Look for trends in inspection activities

I’m in charge of ice cream, an important element of my household and as a result there are agreed upon criteria for success. I have internal inspectors (me) and external (my teenagers). I can thus produce a fairly simple graph of internal and external inspections and see the areas where there is a difference.

ice cream audit

From this I can tell which categories of findings are pain points and can look for systematic ways to fix them.

In my case, it’s clear the kids do not appreciate only having vanilla, strawberry and chocolate ice cream.

You can apply the same process to your internal vs. regulatory agencies (or certifying body or similar) audit findings.

You can quickly find two major patterns:

  1. Places you are gapping
  2. Places you are tougher than regulatory agencies

For those areas where you are gapping, evaluate your systems and determine what process improvements are necessary. A good area to include in this evaluation is the skill set of your internal auditors. For example, do you need more intensive data integrity training?

For those areas where you are tougher than regulatory agencies, do a quick check to ensure internal expectations are appropriately aligned. And then congratulate yourself.

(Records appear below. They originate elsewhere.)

[HSE06+D3(BJ)] Ta2NbMoSe8 in P-6m2, antimony on the niobium site (Sb_{Nb}), 1 in 4 (remark: doubtful: it includes the strain energy of another functional's geometry): substitutional energy = 3.93 eV
[rVV10] W2Mo3S4Se6 in Cm, sheet, 1 layer: CBM depth below vacuum = 4.09 eV
[hybrid DFT (HSE06)] YbHg in Pm-3m, (110) surface, 10.4 Å film (remark: doubtful: it includes the strain energy of another functional's geometry): surface energy = 0.69 J m⁻²
[hybrid DFT (HSE06)] CrV2WN4 in P-6m2, neutral antisite tungsten on the chromium sublattice (W_{Cr}), 32-atom cell: D(E) averaged from about 0.4 eV below to about 0.4 eV above EF = 0.384 states/eV per atom
[optB88-vdW+SOC] SrSnO3 in Imma, phosphorus on the oxygen site (P_{O}) (4-fold site), 16.7% P: M_tot per cell = 0.998 Bohr magnetons, largest local spin magnetic moment μ_spin = 0.346 Bohr magnetons, max. abs. orbital moment on a single atom = 0.002 Bohr magnetons
[TM] In4AlP4Sb in Imm2, neutral interstitial lithium (Li_{i}), 30-atom cell, from the pure elements (remark: doubtful: it includes the strain energy of another functional's geometry): defect formation enthalpy ΔHf = 0.05 eV
[r2SCAN+SOC] Ag2Cu7 in I4/mmm, (110) surface, 7.7 Å film: calculated band gap Eg = 0.00 eV
[hybrid DFT (HSE06)] GeSi4 in I-4m2, phosphorus on the germanium site (P_{Ge}), 1 in 10: calculated widest DOS gap near the Fermi level EF = 0.997 eV, calculated E_gap (HOMO-LUMO) = 0.000 eV [experiment: Si0.8Ge0.2 (alloy, amorphous): optical gap 1.62 eV (film, hydrogenated (a-Si1-xGex:H), glow discharge)]
[DFT (r2SCAN)] Ir3RhIn4 in I4/mmm, neutral Ir vacancy (8-fold site), 32-atom cell, from the pure elements: defect formation enthalpy ΔHf = -0.04 eV
[optPBE-vdW] Sc2NbSi2 in P4/mbm, (100) slab, 13.7 Å film: WF = 3.78 eV
[B3PW91] Sr6ZrO8 in Fm-3m: cell volume per atom = 17.5 A^3/atom
[DFT (r2SCAN)] B11 TiAu, cobalt on the titanium site (Co_{Ti}), 1 in 16: lattice parameter a = 3.325 Å, unit cell dimension c = 6.053 Å, average of the 14 shortest interatomic distances from the doping site = 2.956 Å, volumetric strain based on volume per atom = -0.565 %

You might have some areas where you have internal findings but absolutely no external. This might be a good indication that this might be a cutting edge area and you are doing a great job keeping ahead of the curve.

Take an additional step. Go to a source of inspection findings, such as the FDA’s 483 collection, and add them to your graph. This can help you identify additional areas of potential improvement. This can be especially helpful if you are a smaller company that does not have a wealth of data to draw.

We should all be doing what we can to anticipate trends and benchmark ourselves. This sort of data review and go a long way to finding some potential pain points before they get worse.